First attempt and first scrapped board.

It was neat watching the CNC machine cut the traces and no broken bits or other catastrophes. Unfortunately, I didn’t take the time to properly zero the end of the 45 degree v-bit and cut too deep. This washed out the traces and pads, so it’s scrap. Before I realized this though, I tried fiddling with the settings for the pcb-gcode script and kept milling on the sheet of copper clad board and got a lot more bad traces.

This is only a test.

The correct way to zero the end of the tool was to use a piece of paper between the board and the tool and to jog down at a very low speed (about 3% of max). While the tool is going down, move the paper back and forth till the tip catches it.
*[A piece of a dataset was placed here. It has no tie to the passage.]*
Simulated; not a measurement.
{"formula": "Mn4Rh4Pt5", "space_group": "I4/m", "property": "Bader charges", "method": {"name": "r²SCAN, with Bader's analysis of the density", "program": "our DFT code", "known_error": "In our tests on over 100 crystals, our DFT code's and VASP's mean charges of an element differed by 0.01 e in the median, and by about 0.3 e at most, in perchlorates, where our DFT code's match a calculation with all the electrons."}, "notes": ["Sites are numbered by element in the order of the structure's list, and are given only where an element's atoms differ by 0.05 e or more.", "A Bader charge is not an oxidation state: in a salt it's usually smaller, and in an alloy it also counts how the atoms share the space.", "Our own script averages the atoms' charges, and gives any maximum of the density on a bond between two like atoms of a non-metal or metalloid to those atoms.", "Electrons between the atoms, as in an electride, count as an atom's unless the density has a maximum there.", "The values leave out spin–orbit coupling.", "The remaining notes are on the crystal's structure and ground state.", "r²SCAN can give a metal moments that are too large, or that the real one lacks, and can choose the wrong order."], "values": {"mean_charges_e": {"Mn": 0.95, "Rh": -0.21, "Pt": -0.59}, "charges_of_unlike_sites_e": {"Pt1": -0.43, "Pt2": -0.63}, "mean_basin_volumes_Å3": {"Mn": 10.1, "Rh": 15.1, "Pt": 17.3}}, "structure": {"cell": {"a": 9.834, "c": 3.877}, "sites": [["Mn", "8h", 0.15, 0.232, 0], ["Rh", "8h", 0.0763, 0.6132, 0], ["Pt", "2a", 0, 0, 0], ["Pt", "8h", 0.304, 0.4559, 0]], "relaxed_in": "r²SCAN", "starting_structure": "a calculated one from the Alexandria database"}, "ground_state": {"method": "r²SCAN", "program": "our DFT code", "energy_above_hull_meV_per_atom": 69, "magnetic_order": "antiferromagnetic"}, "run_times": {"this_property": ["Our DFT code, r²SCAN single point with Bader charges (26 atoms, 252 k-points, spin-polarised): 81 s on 16 vCPUs (Intel Xeon)."]}}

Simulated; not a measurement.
{"formula": "Ra2H2Te", "space_group": "I4/mmm", "property": "relaxed structure and formation energy", "method": {"name": "r²SCAN+rVV10", "program": "dft", "known_error": "On compounds with a large volume per atom in our tests, it missed measured formation enthalpies by 0.06 eV per atom and volumes by 1.7% on average."}, "notes": ["A learned potential took the relaxation's first steps, and DFT finished it. No distortion of lower symmetry was looked for, except any that an order of spins or orbitals brings, so the crystal may be unstable against one.", "The values with spin–orbit coupling rest on a further run, with no atom moved. All the others leave it out.", "The hull is built from a list of measured and predicted phases of these elements, in the same method. Most of those were relaxed by a learned potential and then loosely by DFT, which in a few left the potential's cell as it was.", "The formation energy leaves out zero-point energy, which matters with so much hydrogen.", "The formation energy is relative to bcc Ra, H₂ molecules and trigonal Te.", "Our list of phases has no other structure of this formula, so none was compared.", "Nearly all the compounds of Ra from which the hull is built are copies of like elements' compounds, so a missing competing phase is likelier than usual.", "Radium has no stable isotope, so this crystal is radioactive.", "The gap in r²SCAN+rVV10 is typically 20 to 30% too narrow, by our tests.", "With spin–orbit coupling a gap in r²SCAN+rVV10 is usually too narrow, so it needn't be nearer the real one than the gap without."], "values": {"formation_energy_eV_per_atom": -1.145, "energy_above_hull_meV_per_atom": 0, "cohesive_energy_eV_per_atom": 3.25, "band_gap_eV": 2.17, "gap_is_direct": false, "least_direct_gap_eV": 2.19, "density_g_per_cm3": 6.67, "volume_Å3_per_atom": 28.94, "magnetic_order": "none", "formation_energy_with_spin_orbit_eV_per_atom": -1.144, "band_gap_with_spin_orbit_eV": 1.9, "least_direct_gap_with_spin_orbit_eV": 1.93, "dimensions_of_bonding": 3, "is_polar": false, "nearest_neighbours_Å": {"Ra–H": 2.74, "Ra–Te": 3.76}, "neighbours": {"Ra": "4 H at 2.74 Å and 4 Te at 3.76 Å [RaH₄Te₄ square antiprism]", "H": "4 Ra at 2.74 Å", "Te": "8 Ra at 3.76 Å"}, "lowest_mixture_of_other_formulas": [{"formula": "RaH2", "space_group": "Pnma", "share_of_atoms": 0.6, "formation_energy_eV_per_atom": -0.56, "structure_is_by_analogy": true}, {"formula": "RaTe", "space_group": "Fm-3m", "share_of_atoms": 0.4, "formation_energy_eV_per_atom": -1.994, "structure_is_by_analogy": true}], "energy_above_that_mixture_meV_per_atom": -11}, "structure": {"cell": {"a": 4.5, "c": 14.289}, "sites": [["Ra", "4e", 0, 0, 0.36], ["H", "4d", 0, 0.5, 0.25], ["Te", "2a", 0, 0, 0]], "relaxed_in": "r²SCAN+rVV10", "before_relaxation": {"source": "a guess, made by putting other elements into another crystal's structure, with its cell estimated from like compounds, by learned potentials and a fit to DFT's volumes", "space_group": "I4/mmm", "cell": {"a": 4.412, "c": 15.183}, "sites": [["Ra", "4e", 0, 0, 0.359], ["H", "4d", 0, 0.5, 0.25], ["Te", "2a", 0, 0, 0]]}}, "notes_on_the_results": {"notes": ["Through its 4 H and 4 Te, Ra shares faces with 5 Ra, edges with 8 Ra, and corners with 8 Ra.", "The relaxed crystal is itself among the listed phases, one built by analogy with a form of Ba₂H₂Te.", "No moments survive from a start with parallel spins.", "The band gap is indirect, from a point near k = (0.03, 0.03, 0) to the zone-boundary point k = (0, 0, 1). The least direct gap lies at the zone-boundary point k = (0, 0, 1). Here k is in the reciprocal axes of the conventional cell."]}, "run_times": {"relaxation_and_ground_state": ["The learned potential PET-MAD, first guess at the structure, which DFT may not use (5 atoms): 12 s on 4 vCPUs (AMD EPYC).", "r²SCAN+rVV10 single point, 3 runs (5 atoms): from 14 s (36 k-points) to 28 s (75 k-points, spin-polarised) on 4 vCPUs (Intel Xeon), summing to 68 s.", "r²SCAN+rVV10 relaxation, 2 runs (5 atoms, 75 k-points): 20 s (2 steps) and 43 s (7 steps) on 4 vCPUs (Intel Xeon).", "r²SCAN+rVV10 single point with band energies, 2 runs (5 atoms, 75 k-points): 14 s (bands at 54 k-points) and 18 s (bands at 6 k-points) on 4 vCPUs (Intel Xeon).", "r²SCAN+rVV10+SOC single point with band energies (5 atoms, 36 k-points, bands at 8 k-points): 46 s on 4 vCPUs (Intel Xeon).", "r²SCAN+rVV10+SOC single point with band energies (5 atoms, 36 k-points, with a search for the band edges over many further k-points): 40 s on 16 vCPUs (Intel Xeon).", "Together these used 25 vCPU-minutes."]}}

Now zero the Z-axis in the Offsets tab of Mach3 in one of special G-code offset codes of your choice. Then measure the thickness of the paper with calipers (my piece was .0035″) and subtract it from the Z offset (press the “Save Work Offset” button to bring up a dialog box that allows you to edit the coordinates). This puts the Z-axis 0 coordinate on top of the circuit board without any pressure. The X & Y coordinates are set to where you want to start milling the board, and can be done by eyeballing it, just don’t re-zero the Z-axis. Now the machine is set to mill.
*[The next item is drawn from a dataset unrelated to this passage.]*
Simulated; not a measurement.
{"formula": "Ca2Mg3Ag", "space_group": "P6_3/mmc", "property": "orbital make-up of the electronic states", "method": {"name": "r²SCAN, with Löwdin's projections of the states", "program": "our DFT code", "known_error": "In our tests on 61 crystals, our DFT code and VASP agreed within 0.05 eV on a centre and 1 point on a share nine times in ten, but another choice of orbitals often changes a share by 10 to 60% of itself, and typically moves a centre by 0.1 eV, or by 0.3 for an early metal's d and 0.7 for a metal's p."}, "notes": ["Our DFT code projects the states on free atoms' orbitals, made orthogonal by Löwdin's method, and our own script averages over energy, so counts and shares are approximate.", "A shell's centre is the mean energy of the middle 80% of its filled states, over all its element's atoms, and its marks are the means around their 10% and 90% points. Its count includes its share of the bonds, so a formally empty shell has one too.", "Energies are from the Fermi level, and states are counted down to −12 eV. A shell may have gaps between its marks, so its centre is a mean and needn't be a level. Weight in a distant band can pull a mark far out, and the centre too.", "Densities of states are of both spins, and are converged to about 5%, except beside narrow peaks and in dips. Those at the Fermi level are averaged over about 0.1 eV, so beside a steep edge they take in its tail.", "The empty d shell of Ca is projected on for the shares, and not for the counts.", "The d shell of Ca is wide enough to take in part of the neighbours' states, so its weight at the Fermi level can be too high."], "caution": "Some of these results are doubtful; see the notes after them.", "values": {"filled_shells": {"Ag 4d": {"electrons_per_atom": 9.9, "centre_eV": -4.88, "lower_mark_eV": -5.1, "upper_mark_eV": -4.7}}, "states_at_the_fermi_level_per_eV_per_atom": 0.66, "mean_states_per_eV_per_atom_in_ranges_from_the_fermi_level": {"−1.5 to 0 eV": 0.49, "−0.3 to 0 eV": 0.58, "0 to 0.3 eV": 0.67, "0 to 1.5 eV": 0.64}, "shares_at_the_fermi_level_percent": {"Ca 3d": 41, "Ag 4d": 1, "the rest": 59}, "states_at_the_fermi_level_per_eV_per_atom_of_its_element": {"Ca 3d": 0.8, "Ag 4d": 0.028}}, "structure": {"cell": {"a": 6.083, "c": 9.724}, "sites": [["Ca", "4f", "1/3", "2/3", 0.0588], ["Mg", "6h", 0.836, 0.672, 0.25], ["Ag", "2a", 0, 0, 0]], "relaxed_in": "r²SCAN", "starting_structure": "a calculated one from the Alexandria database"}, "ground_state": {"method": "r²SCAN", "program": "our DFT code", "energy_above_hull_meV_per_atom": 20, "magnetic_order": "none"}, "notes_on_the_results": {"notes": ["Within 1.5 eV of the Fermi level the density of states, per eV and atom and averaged over about 0.1 eV, is highest (0.95) at the upper end of that range. Within 1.5 eV of the Fermi level it is lowest (0.38) at the lower end of that range.", "The rest of the states lies in shells that aren't named, such as most elements' outer s, or in no orbital, as between the atoms. At the Fermi level it is so large that the named shells are a poor description. Most metals' empty p shells aren't projected on, so their neighbours' counts and shares take in part of that weight."]}, "run_times": {"this_property": ["Our DFT code, r²SCAN single point with density of states, 2 runs (12 atoms, 196 k-points, 1,183-point k-mesh for the density of states): 11 to 14 s each on 16 vCPUs (AMD EPYC).", "Of these, the runs added for the analysis of the shells (methods run: r²SCAN) used 3.7 vCPU-minutes.", "Of these, the runs added for the analysis of the Fermi level (methods run: r²SCAN) used 2.9 vCPU-minutes.", "A calculation may also rest on runs that weren't added for it."]}}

Successfully milled board, for the smart CAN house project.

My settings for pcb-gcode script (not all are included, just what I changed):

Generation Options

Isolation

Default = .0001″

Maximum = .0001″

Step Size = .005″

Etching Tool Size = .007″

Machine

Z Axis

Z High = .5″

Z Up = .1″

Z Down = .002″ (someone posted an excel file in the pcb-gcode forums to calc this, I set mine .001″ higher and it worked)

Drill Depth = .065″ (go a little deeper than the board thickness)

Tool Change

X = 0

Y = 0

Z = .5″ (don’t leave as 0 or the machine will drag the end of the drill bit across the board between tool changes)

Feed Rates

XY = 10″/min

Z = 5″/min

Change any other options you need, then hit “Accept and make my board”. All the files generated will be placed in the project folder with the board. Check out the readme file in the docs folder for explanations, it was helpful. I’ll probably try setting the Maximum Isolation setting to something higher, so the slivers between close traces are removed. I’m sure I’ll update with more progress, or at least to show of stuff I made.

Fixture for PCB Routing

I hope my neighbors don’t mind me milling things late at night. The vacuum is the loudest over the router and stepper motors, so they’ll probably just think I like my house really clean. To kick off my CNC adventures, I’m making a fixture to hold PCBs for isolation routing.
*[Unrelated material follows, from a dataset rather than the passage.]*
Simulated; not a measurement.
{"series": "Thermal ALD on Ru(0001) from RuO4", "what_changes": "the co-reactant", "about": "These values are gathered from the members' own records, and the series may have further members that aren't given here. A pair of members is compared in the methods that have both. The methods disagree on it if two put it in opposite orders, each by more than any stated margin, and it's otherwise too close to tell if one is within that margin. Signs are counted likewise. A percentage is null where the mean size is within the margin. Agreement between methods doesn't show that they're right.", "quantities": [{"quantity": "the lowest temperature at which the film grows, limited or not, in K", "methods_and_checks": ["Our own mean-field simulations of thermal ALD on one face of the film, every 25 °C from 50 to 650 °C, with rate constants from plane-wave DFT: rev-vdW-DF2's structures and vibrations, and each functional's single points. Doses are 10 Pa of the precursor for 2 s and 100 Pa of each co-reactant for 10 s. optB88-vdW is close kin to rev-vdW-DF2, and RPBE has no dispersion, which can give a molecule a false barrier to landing. The model has only the film's own surface and buries free carbon only where a quantity says so, so it can miss the decomposition that ends a real window. It assumes that by-products never return, so that an uphill cycle can run, that a dose of Si or B limits itself, and that just one layer of a compound film can react in a cycle, and mixes freely. It also assumes that H and a co-reactant's own species don't crowd the precursor's, though in DFT's layers they do. Many windows rest on that, so a note gives rev-vdW-DF2's value with shared crowding where it differs. Each cycle has its own list of steps, whose choice can change a carbon-bearing precursor's growth hundreds of times, and decide whether there is any. A full layer can jam, since a step's products need their whole size in it, which can give a false lack of growth. Growth can be very sensitive to those sizes: making one residue 7% smaller cut one cycle's a hundredfold, and giving fragments that differ only in H their own sizes, in place of one, moved some onsets by over 200 K, in several functionals alike. Growth counts as the film's where it's near its composition, the precursor doesn't go on depositing with its residues, and no one foreign solid stays favoured, with over one atom a nm² of its foreign elements on the face, through all the doses (in unlimited growth, the precursor's). One usually is after some dose, so a real film may be impure. All four functionals put every checked deposition from a halide, a carbonyl or RuO4 too far uphill, by about half of its enthalpy's mean size, so a lack of growth, or etching, may be false even where they agree. This model missed our pass mark against published processes (70% of each outcome right, and temperatures within 50 K, better than guessing their median and 75% in order). So did an earlier version, whose cases guided its changes. It ran at its own doses, on flat faces, and is fitted to no case, but wasn't built blind to any. Growth counted, self-limited or not, at any temperature that the paper tried, unless one foreign solid stayed favoured. The figures are rev-vdW-DF2's. Its new cases are too few for a pass. Of 6 processes that grew the metal, it grew it in 3, but all of those are just old cases with one more dose. In 6 that grew an oxide or a nitride, it grew no metal, but nothing else either. For 7 precursors, its temperatures of decomposition were a mean 226 K from the published ones (43% of the absolute temperature; +162 K with its sign), or 123 K (24%; +37 K) if their carbon can become graphite, against 85 K for guessing their median. Many of the published ones are only upper bounds, and one is disputed. On the old cases, which are no test of the changes, it grew the metal in 19 of the 24 that did (RPBE in 4, and rev-vdW-DF2 in 1 if every adsorbate crowds every other), and wrongly in 3 of the 11 that didn't. It was off by 78 K (16%; +58 K) in 18 lowest reported temperatures of growth, against 47 K for guessing, and by 267 K (50%; +255 K) in 8 of decomposition, or 126 K (24%; +37 K) with graphite, against 86 K. Temperatures outside 50 to 650 °C count as those ends, and without graphite 9 of the 15 precursors didn't decompose below 650 °C. Most of the processes that grew the metal burn the ligands of Ru, Rh or Ir, and none confirms the model's growth from a chloride, or of a silicide or an aluminide."], "members": [{"member": "(CH3)2NNH2", "note": "None up to 923 K in r²SCAN+rVV10 and RPBE. With shared crowding, none. At 600 °C rev-vdW-DF2 favours solid RuO2 after RuO4, by 0.27 eV an atom; and C after (CH3)2NNH2, by 0.53 eV an atom. The model keeps such atoms on top, for another dose to remove, so a real film may be less pure, or that solid. RuO3 leaves as fast as its vapour pressure in the model allows at 425 to 650 °C in rev-vdW-DF2; 625 to 650 °C in r²SCAN+rVV10; 450 to 650 °C in optB88-vdW. That rate is an upper bound, and the pressure can be several powers of ten off, so any etching, onset or end of growth there is unsure. Up to 400 °C the film is etched as RuO3 in only some functionals (375 to 400 °C in RPBE), so that may be their error. At 375 °C that gas's vapour pressure is about 1e-7 Pa in rev-vdW-DF2, 1e-12 Pa in r²SCAN+rVV10, 1e-7 Pa in optB88-vdW and 1e4 Pa in RPBE.", "rev-vdW-DF2": 873.0, "optB88-vdW": 873.0}, {"member": "(CH3)3CNH2", "note": "None up to 923 K in rev-vdW-DF2, r²SCAN+rVV10, optB88-vdW and RPBE. RuO3 leaves as fast as its vapour pressure in the model allows at 425 to 650 °C in rev-vdW-DF2; 625 to 650 °C in r²SCAN+rVV10; 450 to 650 °C in optB88-vdW. That rate is an upper bound, and the pressure can be several powers of ten off, so any etching, onset or end of growth there is unsure. Up to 400 °C the film is etched as RuO3 in only some functionals (375 to 400 °C in RPBE), so that may be their error. At 375 °C that gas's vapour pressure is about 1e-7 Pa in rev-vdW-DF2, 1e-12 Pa in r²SCAN+rVV10, 1e-7 Pa in optB88-vdW and 1e4 Pa in RPBE."}, {"member": "CH3CH(CH3)OH", "note": "None up to 923 K in rev-vdW-DF2, r²SCAN+rVV10, optB88-vdW and RPBE. RuO3 leaves as fast as its vapour pressure in the model allows at 425 to 650 °C in rev-vdW-DF2; 625 to 650 °C in r²SCAN+rVV10; 450 to 650 °C in optB88-vdW. That rate is an upper bound, and the pressure can be several powers of ten off, so any etching, onset or end of growth there is unsure. Up to 400 °C the film is etched as RuO3 in only some functionals (375 to 400 °C in RPBE), so that may be their error. At 375 °C that gas's vapour pressure is about 1e-7 Pa in rev-vdW-DF2, 1e-12 Pa in r²SCAN+rVV10, 1e-7 Pa in optB88-vdW and 1e4 Pa in RPBE."}, {"member": "CH3CH2I and then H2", "note": "With shared crowding, 523 K. The cycles already deposit from 423 K in optB88-vdW (solid RuO2), and only the favouring of that solid keeps this from counting. How much of it would form wasn't calculated. At 275 °C rev-vdW-DF2 favours solid RuO2 after RuO4, by 0.18 eV an atom; and RuO2 after CH3CH2I, by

SketchUp model of fixture.

It’s nothing fancy, it mainly helped me understand the CAM portion making stuff. I ended up not using the Sketchup model because of added learning involved to use a script or something, but it can be done. Instead I used CAD to draw the square with the rounded out corner reliefs, then used the CAM software CamBam to setup the stock size and generate G-code.  My worst problem was trying to make the coordinate systems jive between the CamBam and my machine. In standard drawing coordinates, the +x goes to the right, while my machine’s +x moves left. This was corrected with an option to set a separate  machining origin, and also using offsets in the machines software.

The raw PCB fits nice!

I made the pocket for the PCB slightly larger than the width and length of the raw stock and to a depth of .060″ to match the thickness. The corners were over cut to allow the PCB’s square corners to fit. Next I’ll be drawing up some various clamps to go over the edges to press down. By using some double sided tape underneath, the PCB should be a little higher to give the clamps something to press into. I’m also going to add two locator pins so the fixture can be taken off and put back on in the same place. Built into G-code are places to store fixture locations and makes having multiple fixtures even easier. I milled the main pocket and corners separate and both programs aligned perfectly, Yay!